Extract:

● ● ● ● ● ● ●

Sedimentation of colored microparticles during preparation thereof
is inhibited, leading to improved solution stability. Further,
transparency as a toner is also superior. The volume median
diameter of the colored micropa.rticles can be determined using
electrophoretic light-scattering photometer ELS-800 (produced by
Otsuka Denshi Co.).
[0041] The colorant content of colored microparticles, which is
represented by a weight ratio of colorant to resin (%), is
preferably from 10% to 70% by weight, based on cross-linked
polyester resin or nitrogen-containing polycondensate resin, and
more preferably 15% to 55%. A content falling within the foregoing
range results in toner images at a relatively high density.

● ● ● ● ● ● ●

Exercise aim: According to the excerpt on colored microparticles, which instrument can be used to determine their volume median diameter?

Data records:
● ● ● ● ● ● ●

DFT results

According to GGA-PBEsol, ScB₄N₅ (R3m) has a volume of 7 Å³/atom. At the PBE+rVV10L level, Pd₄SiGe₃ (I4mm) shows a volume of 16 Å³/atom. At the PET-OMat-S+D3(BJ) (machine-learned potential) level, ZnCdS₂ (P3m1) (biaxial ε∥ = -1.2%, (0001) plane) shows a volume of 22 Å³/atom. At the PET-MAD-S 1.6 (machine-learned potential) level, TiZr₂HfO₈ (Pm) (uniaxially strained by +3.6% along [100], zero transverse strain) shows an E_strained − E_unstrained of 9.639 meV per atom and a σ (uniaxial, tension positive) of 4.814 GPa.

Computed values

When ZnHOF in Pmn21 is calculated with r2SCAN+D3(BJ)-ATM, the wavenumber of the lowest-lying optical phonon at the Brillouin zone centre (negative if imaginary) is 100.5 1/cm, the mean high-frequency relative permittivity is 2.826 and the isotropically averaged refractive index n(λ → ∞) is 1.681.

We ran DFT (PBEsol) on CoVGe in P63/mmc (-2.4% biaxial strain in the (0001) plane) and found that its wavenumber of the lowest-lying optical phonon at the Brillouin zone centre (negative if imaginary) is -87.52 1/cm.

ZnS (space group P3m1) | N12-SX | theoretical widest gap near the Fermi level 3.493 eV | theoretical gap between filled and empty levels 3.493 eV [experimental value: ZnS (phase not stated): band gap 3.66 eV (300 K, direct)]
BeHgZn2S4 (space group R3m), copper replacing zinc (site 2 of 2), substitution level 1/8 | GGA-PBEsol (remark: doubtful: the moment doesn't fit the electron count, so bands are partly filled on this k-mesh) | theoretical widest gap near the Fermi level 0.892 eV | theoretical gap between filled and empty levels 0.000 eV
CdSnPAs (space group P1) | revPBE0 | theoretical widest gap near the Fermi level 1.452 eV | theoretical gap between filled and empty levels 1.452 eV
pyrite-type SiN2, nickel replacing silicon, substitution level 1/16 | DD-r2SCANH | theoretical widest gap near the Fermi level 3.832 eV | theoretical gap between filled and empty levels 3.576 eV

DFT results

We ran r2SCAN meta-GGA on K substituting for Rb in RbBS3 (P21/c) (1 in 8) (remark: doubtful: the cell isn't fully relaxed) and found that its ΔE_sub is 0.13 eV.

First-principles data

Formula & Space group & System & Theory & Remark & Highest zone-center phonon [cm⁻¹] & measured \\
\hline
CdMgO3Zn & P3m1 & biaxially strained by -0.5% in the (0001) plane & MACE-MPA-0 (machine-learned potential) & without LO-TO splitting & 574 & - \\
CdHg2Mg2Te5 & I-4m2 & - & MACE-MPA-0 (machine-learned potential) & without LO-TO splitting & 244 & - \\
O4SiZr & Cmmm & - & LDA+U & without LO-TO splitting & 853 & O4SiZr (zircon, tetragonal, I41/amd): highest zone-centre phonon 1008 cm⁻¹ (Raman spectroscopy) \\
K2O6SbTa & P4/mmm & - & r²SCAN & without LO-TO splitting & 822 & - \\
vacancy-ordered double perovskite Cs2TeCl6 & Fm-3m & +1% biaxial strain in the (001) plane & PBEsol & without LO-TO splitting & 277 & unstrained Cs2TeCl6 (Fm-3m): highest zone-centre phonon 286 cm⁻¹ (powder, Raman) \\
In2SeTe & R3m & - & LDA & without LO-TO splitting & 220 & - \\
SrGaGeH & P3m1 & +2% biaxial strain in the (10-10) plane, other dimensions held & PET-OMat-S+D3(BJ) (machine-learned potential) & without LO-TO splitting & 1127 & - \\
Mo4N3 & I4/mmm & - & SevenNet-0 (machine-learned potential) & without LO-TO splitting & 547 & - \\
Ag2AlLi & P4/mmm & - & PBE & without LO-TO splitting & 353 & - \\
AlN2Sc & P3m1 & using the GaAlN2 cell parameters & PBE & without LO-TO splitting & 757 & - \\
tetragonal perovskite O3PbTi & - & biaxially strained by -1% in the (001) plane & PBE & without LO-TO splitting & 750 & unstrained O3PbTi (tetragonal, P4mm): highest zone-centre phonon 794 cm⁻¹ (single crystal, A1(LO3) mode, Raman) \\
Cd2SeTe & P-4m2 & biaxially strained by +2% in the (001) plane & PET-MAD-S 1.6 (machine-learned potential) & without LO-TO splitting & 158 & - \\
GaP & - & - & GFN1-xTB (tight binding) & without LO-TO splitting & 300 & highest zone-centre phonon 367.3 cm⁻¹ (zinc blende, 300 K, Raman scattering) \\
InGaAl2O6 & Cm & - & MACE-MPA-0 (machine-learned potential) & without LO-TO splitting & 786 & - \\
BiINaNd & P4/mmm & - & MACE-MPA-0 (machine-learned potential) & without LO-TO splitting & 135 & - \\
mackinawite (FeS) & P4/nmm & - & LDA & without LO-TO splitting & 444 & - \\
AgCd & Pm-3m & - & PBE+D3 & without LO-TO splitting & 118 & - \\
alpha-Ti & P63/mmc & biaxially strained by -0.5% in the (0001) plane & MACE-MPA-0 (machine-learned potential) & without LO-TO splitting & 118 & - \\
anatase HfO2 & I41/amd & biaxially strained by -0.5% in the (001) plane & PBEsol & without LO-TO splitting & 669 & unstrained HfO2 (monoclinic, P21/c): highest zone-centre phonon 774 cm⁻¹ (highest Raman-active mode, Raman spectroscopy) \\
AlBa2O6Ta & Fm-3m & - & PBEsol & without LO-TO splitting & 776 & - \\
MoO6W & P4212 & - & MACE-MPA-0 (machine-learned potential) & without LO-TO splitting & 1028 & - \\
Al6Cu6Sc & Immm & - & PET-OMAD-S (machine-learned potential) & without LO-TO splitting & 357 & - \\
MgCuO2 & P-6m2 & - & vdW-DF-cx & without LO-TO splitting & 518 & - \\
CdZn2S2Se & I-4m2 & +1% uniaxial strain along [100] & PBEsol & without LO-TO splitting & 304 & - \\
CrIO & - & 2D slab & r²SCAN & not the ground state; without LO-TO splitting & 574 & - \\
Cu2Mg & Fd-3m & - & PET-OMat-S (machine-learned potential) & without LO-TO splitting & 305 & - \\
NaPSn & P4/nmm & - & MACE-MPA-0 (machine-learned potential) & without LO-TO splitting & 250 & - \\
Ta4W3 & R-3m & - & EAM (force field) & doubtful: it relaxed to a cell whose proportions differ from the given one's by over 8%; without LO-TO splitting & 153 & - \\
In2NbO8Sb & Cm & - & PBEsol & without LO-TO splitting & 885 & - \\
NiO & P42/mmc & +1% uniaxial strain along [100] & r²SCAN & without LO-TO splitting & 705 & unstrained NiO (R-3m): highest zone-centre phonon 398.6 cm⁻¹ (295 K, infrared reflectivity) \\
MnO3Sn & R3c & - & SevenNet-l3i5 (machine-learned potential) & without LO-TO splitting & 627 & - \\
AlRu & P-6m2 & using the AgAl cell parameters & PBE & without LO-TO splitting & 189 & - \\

● ● ● ● ● ● ●

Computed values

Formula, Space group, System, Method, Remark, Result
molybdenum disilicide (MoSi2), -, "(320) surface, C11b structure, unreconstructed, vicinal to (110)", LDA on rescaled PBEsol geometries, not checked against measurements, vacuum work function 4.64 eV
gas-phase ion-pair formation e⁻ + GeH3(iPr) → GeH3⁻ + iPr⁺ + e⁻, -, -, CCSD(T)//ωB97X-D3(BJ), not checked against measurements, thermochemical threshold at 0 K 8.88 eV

● ● ● ● ● ● ●

Solution to the problem: The electrophoretic light-scattering photometer ELS-800, produced by Otsuka Denshi Co.